Property values soar for Detroit’s Black homeowners, study shows

Mayor Duggan credited the gains to city-run beautification programs and the Detroiters who stuck it out and invested in their communities

Apr 17, 2024 at 11:22 am
A map shows the percent change in new value of Black-owned homes in Detroit from 2014-2022.
A map shows the percent change in new value of Black-owned homes in Detroit from 2014-2022. Courtesy of the City of Detroit

Detroit’s economic recovery from its 2014 bankruptcy has resulted in nearly $3 billion in real estate wealth, a boon to the city’s Black and Latino homeowners, according to a new study from the University of Michigan.

Released Tuesday by the University of Michigan Poverty Solutions, the report, titled “The Growth of Housing Wealth in Detroit and its Neighborhoods: 2014-2022,” found that the largely Black homeowners in Detroit amassed $2.8 billion in added home value between 2014 and 2022, an 80% increase.

Mayor Mike Duggan credited the gains to a number of city-run beautification and blight-fighting programs, as well as the Detroiters who stuck it out and invested in their communities.

“For the past nine years, the active members of 600 organized block clubs and neighborhood associations in the city have been working to rebuild their neighborhoods,” Duggan said in a statement. “The $3 billion in new home wealth they have created and earned is a direct result of their dedication and hard work.”

The study was authored by Jeffrey D. Morenoff, a professor and associate dean at the Gerald R. Ford School of Public Policy and professor of Department of Sociology and Population Studies Center at the University of Michigan, and Kurt Metzger, demographer and founder of Data Driven Detroit.

It found that home values in Detroit grew the most from 2014 to 2022 in neighborhoods with the lowest property values and highest poverty rates in 2014.

According to the study, the net value of all owner-occupied homes increased from $4.2 billion in 2014 to $8.1 billion in 2022, a 94% increase.
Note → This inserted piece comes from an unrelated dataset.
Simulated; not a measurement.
{"formula": "VIr2Pt", "space_group": "Ama2", "property": "relaxed structure and formation energy", "method": {"name": "r²SCAN", "program": "dft", "known_error": "On alloys and other crystals with few anions or none in our tests, it missed measured formation enthalpies by 0.05 eV per atom and volumes by 1.5% on average. Its competing phases and elements may have used any of our builds. Put on one zero, their energies agreed within 0.13 meV per atom in nine of ten, but about one magnetic run in fifty ended in another state."}, "notes": ["A learned potential took the relaxation's first steps, and DFT finished it. No distortion of lower symmetry was looked for, except any that an order of spins or orbitals brings, so the crystal may be unstable against one.", "The values with spin–orbit coupling rest on a further run, with no atom moved. All the others leave it out.", "The hull is built from a list of measured and predicted phases of these elements, in the same method. Most of those were relaxed by a learned potential and then loosely by DFT, which in a few left the potential's cell as it was.", "In our tests the cohesive energies of 22 transition metals missed by 0.4 eV per atom on average, and a compound carries its elements' errors in proportion.", "The states at the Fermi level are averaged over about 0.1 eV.", "A label such as Ir1 counts that element's sites, in the structure's order.", "The formation energy is relative to bcc V, fcc Ir and fcc Pt.", "Our list of phases has no other structure of this formula, so none was compared."], "values": {"formation_energy_eV_per_atom": -0.5, "energy_above_hull_meV_per_atom": 44, "cohesive_energy_eV_per_atom": 6.65, "band_gap_eV": 0.0, "states_at_fermi_level_per_eV_per_atom": 0.63, "unenhanced_sommerfeld_coefficient_mJ_per_K2_per_mol_of_atoms": 1.49, "density_g_per_cm3": 18.67, "volume_Å3_per_atom": 14.02, "magnetic_order": "none", "formation_energy_with_spin_orbit_eV_per_atom": -0.493, "band_gap_with_spin_orbit_eV": 0.0, "states_at_fermi_level_with_spin_orbit_per_eV_per_atom": 0.65, "dimensions_of_bonding": 3, "is_polar": true, "nearest_neighbours_Å": {"V–Ir": 2.67, "Ir–Ir": 2.68, "Ir–Pt": 2.68}, "neighbours": {"V": "8 Ir at 2.67 to 2.76 Å and 4 Pt (2 at 2.69, 1 at 2.70 and 1 at 2.76 Å) [anticuboctahedron]", "Ir1": "4 V (2 at 2.67, 1 at 2.68 and 1 at 2.76 Å), 4 Pt (1 at 2.68, 2 at 2.71 and 1 at 2.78 Å) and 4 Ir (2 at 2.68 and 2 at 2.73 Å) [anticuboctahedron]", "Ir2": "6 Ir (4 at 2.68 and 2 at 2.73 Å), 4 V (2 at 2.69, 1 at 2.72 and 1 at 2.73 Å) and 2 Pt at 2.70 and 2.74 Å [anticuboctahedron]", "Pt": "6 Ir at 2.68 to 2.78 Å, 4 V (2 at 2.69, 1 at 2.70 and 1 at 2.76 Å) and 2 Pt at 2.71 Å [anticuboctahedron]"}, "shortest_distances_of_other_pairs_Å": {"V–V": 3.8}, "lowest_mixture_of_other_formulas": [{"formula": "VIr3", "space_group": "P6_3/mmc", "share_of_atoms": 0.667, "formation_energy_eV_per_atom": -0.554, "structure_is_from": "the Materials Project"}, {"formula": "VPt3", "space_group": "Pm-3m", "share_of_atoms": 0.333, "formation_energy_eV_per_atom": -0.524, "structure_is_from": "the Materials Project"}], "energy_above_that_mixture_meV_per_atom": 44}, "structure": {"cell": {"a": 4.359, "b": 9.467, "c": 5.437}, "sites": [["V", "4b", 0.25, 0.1692, 0], ["Ir", "4b", 0.25, 0.1683, 0.4928], ["Ir", "4b", 0.25, 0.4174, 0.7461], ["Pt", "4b", 0.25, 0.4151, 0.2503]], "relaxed_in": "r²SCAN", "before_relaxation": {"source": "a calculated one from the Open Quantum Materials Database", "space_group": "Ama2", "cell": {"a": 4.379, "b": 9.513, "c": 5.471}, "sites": [["V", "4b", 0.25, 0.1687, 0], ["Ir", "4b", 0.25, 0.1685, 0.4924], ["Ir", "4b", 0.25, 0.4173, 0.7456], ["Pt", "4b", 0.25, 0.4149, 0.2502]]}}, "notes_on_the_results": {"notes": ["The VIr₃ in the mixture lies 19 meV per atom below a measured form, which is in space group Pm-3m (COD 1538096).", "No lower state came from starting with parallel or opposed spins."]}, "run_times": {"relaxation_and_ground_state": ["The learned potential PET-OMat, first guess at the structure, which DFT may not use (8 atoms): 8 s on 4 vCPUs (AMD EPYC).", "r²SCAN single point, 9 runs (8 atoms): from 17 s (441 k-points, light settings) to 51 s (441 k-points, spin-polarised, light settings) on 4 vCPUs (AMD EPYC), summing to 4.0 min.", "r²SCAN single point, 5 runs (spin-polarised, light settings): from 19 s (8 atoms, 441 k-points) to 49 s (16 atoms, 256 k-points) on 16 vCPUs, summing to 2.8 min.", "r²SCAN relaxation (8 atoms, 320 k-points, 5 steps): 10 s on 16 vCPUs (AMD EPYC).", "r²SCAN single point with band energies (8 atoms, 441 k-points, bands at 317 k-points): 17 s on 16 vCPUs (AMD EPYC).", "r²SCAN single point with density of states (8 atoms, 189 k-points, 1,512-point k-mesh for the density of states): 30 s on 4 vCPUs (AMD EPYC).", "r²SCAN+SOC single point with density of states (8 atoms, 189 k-points, 1,512-point k-mesh for the density of states): 34 s on 16 vCPUs (AMD EPYC).", "Together these used 80 vCPU-minutes."]}}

It estimates Black homeowners realized the vast majority of gains, but that the largely Latino neighborhoods in Southwest Detroit experienced some of the largest increases in home values over the same period, too.
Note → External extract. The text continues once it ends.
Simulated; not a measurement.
{"formula": "CaRhAsO6", "space_group": "P-31c", "property": "orbital make-up of the electronic states", "method": {"name": "r²SCAN, with Löwdin's projections of the states", "program": "our DFT code", "known_error": "In our tests on 61 crystals, our DFT code and VASP agreed within 0.05 eV on a centre and 1 point on a share nine times in ten, but another choice of orbitals often changes a share by 10 to 60% of itself, and typically moves a centre by 0.1 eV, or by 0.3 for an early metal's d and 0.7 for a metal's p."}, "notes": ["Our DFT code projects the states on free atoms' orbitals, made orthogonal by Löwdin's method, and our own script averages over energy, so counts and shares are approximate.", "A shell's centre is the mean energy of the middle 80% of its filled states, over all its element's atoms, and its marks are the means around their 10% and 90% points. Its count includes its share of the bonds, so a formally empty shell has one too.", "What a shell has below the lowest energy that is counted, as in the 2s bands of N, O and F, is left out, so its count can be short.", "Energies are from the Fermi level, and states are counted down to −12 eV, or −17 for As 4s. A shell may have gaps between its marks, so its centre is a mean and needn't be a level. Weight in a distant band can pull a mark far out, and the centre too.", "Densities of states are of both spins, and are converged to about 5%, except beside narrow peaks and in dips. Those at the Fermi level are averaged over about 0.1 eV, so beside a steep edge they take in its tail.", "The rest of the states lies in shells that aren't named, such as most elements' outer s, or in no orbital, as between the atoms. Most metals' empty p shells aren't projected on, so their neighbours' counts and shares take in part of that weight.", "The empty d shell of Ca is projected on for the shares, and not for the counts.", "The d shell of Ca is wide enough to take in part of the neighbours' states, so its weight at the Fermi level can be too high.", "The remaining notes are on the crystal's structure and ground state.", "Without a U, r²SCAN can turn an insulating oxide or halide with moments into a metal.", "r²SCAN can give a metal moments that are too large, or that the real one lacks, and can choose the wrong order."], "caution": "Some of these results are doubtful; see the notes after them.", "values": {"filled_shells": {"Rh 4d": {"electrons_per_atom": 6.7, "centre_eV": -4.17, "lower_mark_eV": -7.0, "upper_mark_eV": -0.7}, "As 4s": {"electrons_per_atom": 0.7, "centre_eV": -9.83, "lower_mark_eV": -10.1, "upper_mark_eV": -6.2}, "As 4p": {"electrons_per_atom": 1.1, "centre_eV": -6.21, "lower_mark_eV": -7.3, "upper_mark_eV": -3.4}, "O 2p": {"electrons_per_atom": 4.9, "centre_eV": -3.56, "lower_mark_eV": -6.8, "upper_mark_eV": -1.4}}, "states_at_the_fermi_level_per_eV_per_atom": 0.16, "mean_states_per_eV_per_atom_in_ranges_from_the_fermi_level": {"−1.5 to 0 eV": 0.37, "−0.3 to 0 eV": 0.13, "0 to 0.3 eV": 0.48, "0 to 1.5 eV": 0.14}, "shares_at_the_fermi_level_percent": {"O 2p": 48, "Rh 4d": 47, "Ca 3d": 1, "As 4s": 1, "As 4p": 1, "the rest": 2}, "states_at_the_fermi_level_per_eV_per_atom_of_its_element": {"Ca 3d": 0.013, "Rh 4d": 0.67, "As 4s": 0.008, "As 4p": 0.007, "O 2p": 0.11}}, "structure": {"cell": {"a": 5.003, "c": 10.056}, "sites": [["Ca", "2b", 0, 0, 0], ["Rh", "2c", "1/3", "2/3", 0.25], ["As", "2d", "2/3", "1/3", 0.25], ["O", "12i", 0.0171, 0.3784, 0.6472]], "relaxed_in": "r²SCAN", "starting_structure": "a calculated one from the Alexandria database"}, "ground_state": {"method": "r²SCAN", "program": "our DFT code", "energy_above_hull_meV_per_atom": 92, "magnetic_order": "ferromagnetic", "kind_of_order_is_decided_in_this_method": false}, "notes_on_the_results": {"notes": ["Averaged over about 0.1 eV, the curve that gives the ranges' means has 0.410 at its own Fermi level, so the figures at the Fermi level depend much on how the states are smeared and sampled.", "Within 1.5 eV of the Fermi level the density of states, per eV and atom and averaged over about 0.1 eV, is highest (0.85) at −1.35 eV. Within 1.5 eV of the Fermi level it is lowest (0.000) at the upper end of that range.", "The remaining notes are on the crystal's structure and ground state.", "The magnetic order is undecided, since the lowest states are too close to rank with confidence.", "The Rh ions lie on a symmetry axis and, by a rough count from the net moment, may have their d level partly filled. Uniform strains that split it led to no clearly lower state, but no run started from a Jahn–Teller distortion that alternates from ion to ion. So r²SCAN could have missed a gap that needs such a distortion, or an order of the orbitals or charges.", "The ground state leaves out spin–orbit coupling, which is strong on Rh, and can change or remove the moments, and with them the order and any gap."]}, "run_times": {"this_property": ["Our DFT code, r²SCAN single point with density of states, 2 runs (18 atoms, 256 k-points, 1,575-point k-mesh for the density of states, spin-polarised): 42 to 56 s each on 16 vCPUs (AMD EPYC).", "Of these, the runs added for the analysis of the shells (methods run: r²SCAN) used 11 vCPU-minutes.", "Of these, the runs added for the analysis of the Fermi level (methods run: r²SCAN) used 15 vCPU-minutes.", "A calculation may also rest on runs that weren't added for it."]}}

For example, in the Condon neighborhood in Southwest Detroit, the average home sale price in 2014 was about $7,500. By 2022, the price rose to more than $71,000 — an 853% increase.

Neighborhoods like Jefferson/Mack, Kettering, Springwells, and Davison saw increases of 300% or more.

The study also found that the real estate growth was dispersed across the city, not just concentrated in Midtown and downtown, where much tax-subsidized corporate investment has occurred over the past decade.

“There has been a huge shift for the better in Detroit’s home values, driven largely by the improvements being made in neighborhoods,” Ken Scott, president of the Greater Detroit Realtist Association and Detroit Association of Realtors, said in a statement. “My [fellow] realtors and I have been seeing this shift for years. Black owned homes are rising in value and Black families are gaining the most family wealth. And while home values have risen dramatically, there is a lot of growth yet to come. Detroit homes are beautiful and dollar-for-dollar still a great value.”

Scott credited programs like Detroit’s Down Payment Assistance Program with creating nearly 500 new homeowners in Detroit, most of them Black. Census data from 2022 shows that a narrow majority of Detroiters now own homes as opposed to renting.

Still, Detroit’s real estate boom is not without its problems. Black residents are still denied mortgages at a higher rate than white applicants, and a study by the University of Chicago’s Harris School of Public Policy found that Detroit illegally and disproportionately overtaxed homes worth less than $35,000.

Last month, Detroit City Council unanimously passed a resolution calling for a moratorium on owner-occupied foreclosures on houses valued at less than $30,000, a move that was rejected by the Wayne County Treasurer.

And Census data shows that since the turn of the century, Detroit has lost nearly 300,000 Black residents — more than any other U.S. city.